Mohsin Hamid: the enfant terrible of Pakistani literature
By Miranda Husain
LAHORE: It was dark and rainy and it seemed an appropriate day to meet the author of Moth Smoke, the best-selling novel set in the city.
Mohsin Hamid was educated at Princeton and Harvard Law School and came out with his debut novel three years ago. The book, published in the US by Picador, was an instant smash and put Lahore and Mr Hamid on the literary map. Moth Smoke has already been turned into a television series called Daira for Indus and has just been picked up by Caroline Link, the Oscar-winning director of Nowhere in Africa. Miramax Pictures will likely produce the picture.
Today, Mr Hamid is compared to Arundhati Roy, Booker winner for God of Small Things, and to Kirin Desai, who, like Mr Hamid, won the Betty Trask award for her debut novel, Hullabaloo in the Guava Orchard. Mr Hamid has presence. He exudes a quiet confidence that can fill a room. He cuts an affable but imposing figure. He launches into a defence of his book, which has been criticised by some as an Orientalist work. “I cannot control the reader’s perceptions,” he said, arguing that the book was structured to get the reader to weigh in.

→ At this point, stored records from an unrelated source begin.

the tetragonal ZnF2(110)/rhombohedral MgAl2Se4(0001) interface was studied in ML-r2SCAN+rVV10 with HSE06 band edges, where its valence band discontinuity ΔEv (positive if higher in ZnF2) equals -4.9 eV.
the hexagonal CaAgP(10-10)/cubic GaP(110) interface, coincidence cell 2 was studied in ML-r2SCAN+rVV10 with HSE06 band edges, where its valence band discontinuity ΔEv (positive if higher in CaAgP) equals 1.2 eV.
Within ML-r2SCAN+rVV10 with HSE06 band edges, the orthorhombic SrCO3(100)/anosovite-type Ta3N5(001) interface is found to have a valence band discontinuity ΔEv (positive if higher in SrCO3) of -2.3 eV.
Fm-3m LiCl(100) on P63mc CdSe(11-20) was studied in ML-r2SCAN+rVV10 with HSE06 band edges, where its valence band discontinuity ΔEv (positive if higher in LiCl) equals -2.0 eV.
the P-AuBr(001)/cubic InP(110) interface was studied in ML-r2SCAN+rVV10 with HSE06 band edges, where its valence band discontinuity ΔEv (positive if higher in AuBr) equals -0.4 eV.
the orthorhombic MoO3(100)/anosovite-type Ta3N5(110) interface was studied in ML-r2SCAN+rVV10 with HSE06 band edges, where its valence band discontinuity ΔEv (positive if higher in MoO3) equals -2.4 eV.
Within ML-r2SCAN+rVV10 with HSE06 band edges, the tetragonal ThOTe(001)/cubic InP(110) interface is found to have a valence band discontinuity ΔEv (positive if higher in ThOTe) of 0.0 eV.
the orthorhombic SrH2(100)/tetragonal AgAlSe2(101) interface was studied in ML-r2SCAN+rVV10 with HSE06 band edges, where its valence band discontinuity ΔEv (positive if higher in SrH2) equals -0.6 eV.
the hexagonal BN(0001)/marcasite-type OsSb2(101) interface was studied in ML-r2SCAN+rVV10 with HSE06 band edges, where its valence band discontinuity ΔEv (positive if higher in BN) equals -2.2 eV.
Fm-3m LiCl(100) on P43212 SiO2(001) was studied in ML-r2SCAN+rVV10 with HSE06 band edges, where its valence band discontinuity ΔEv (positive if higher in LiCl) equals 1.2 eV.
the α-BaCu2Se2(001)/rhombohedral RbLuSe2(11-20) interface was studied in ML-r2SCAN+rVV10 with HSE06 band edges, where its valence band discontinuity ΔEv (positive if higher in BaCu2Se2) equals 0.8 eV.
the rhombohedral MoS2(0001)/cubic CuBr(110) interface was studied in ML-r2SCAN+rVV10 with HSE06 band edges, where its valence band discontinuity ΔEv (positive if higher in MoS2) equals 0.0 eV.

He describes the book as a trial and the reader as jury. “The trial represents the journey of two contradictory narratives, which must be undertaken to arrive at the truth. The point of the book is that the reader himself delivers the final verdict,” he said. The novel was written for a Pakistani ear, not a Pakistani audience, he said. Still, the novel shattered preconceptions about Pakistan in the West, he added. Mr Hamid finds it ironic that some Pakistani readers have tried to dismiss the book as Orientalist.
“If we resent ‘the other’ claiming to know what ‘we’ think and feel without actually sharing our experience, then we too should recognise that our own sometimes misguided judgment of ‘the other’ without a shared experience is the same crime under a different guise,” said Mr Hamid. “And if we continue in this way, we will never manage to arrive at some twilight of truth and understanding.” Moth Smoke was not received well by South Asians in the UK. The immigrant’s romanticised notion of his homeland is to blame, said the author. “A place that is unchanging is forever welcoming, it remains a place that can be returned to, a virtual paradise,” he said, “to read an account of the homeland, with all its idiosyncrasies and ever-evolving transformations, can truly be unsettling.”
This is a theme Mr Hamid warms to. The self-confessed “nomad of sorts” has spent 13 of his 32 years away from Pakistan. (His father, a widely respected economist works for the Asian Development Bank.) It is the US that seems to bring out the fire in him. Mr Hamid seems genuinely fond of Boston and New York, where he spent many years as an investment banker and the subject of his upcoming book.
The as-yet-untitled work is about a young Pakistani man who must come to terms with the fact that he is moving from post-Sept 11 New York. It is a trek across the inner landscapes of the soul, a timely story of self-discovery and identity. Writing is one way of dealing with the realities of life, said Mr Hamid, who is anchored in London and is a regular contributor to both Time magazine and the New York Times Magazine. He is now on the second draft of his new book.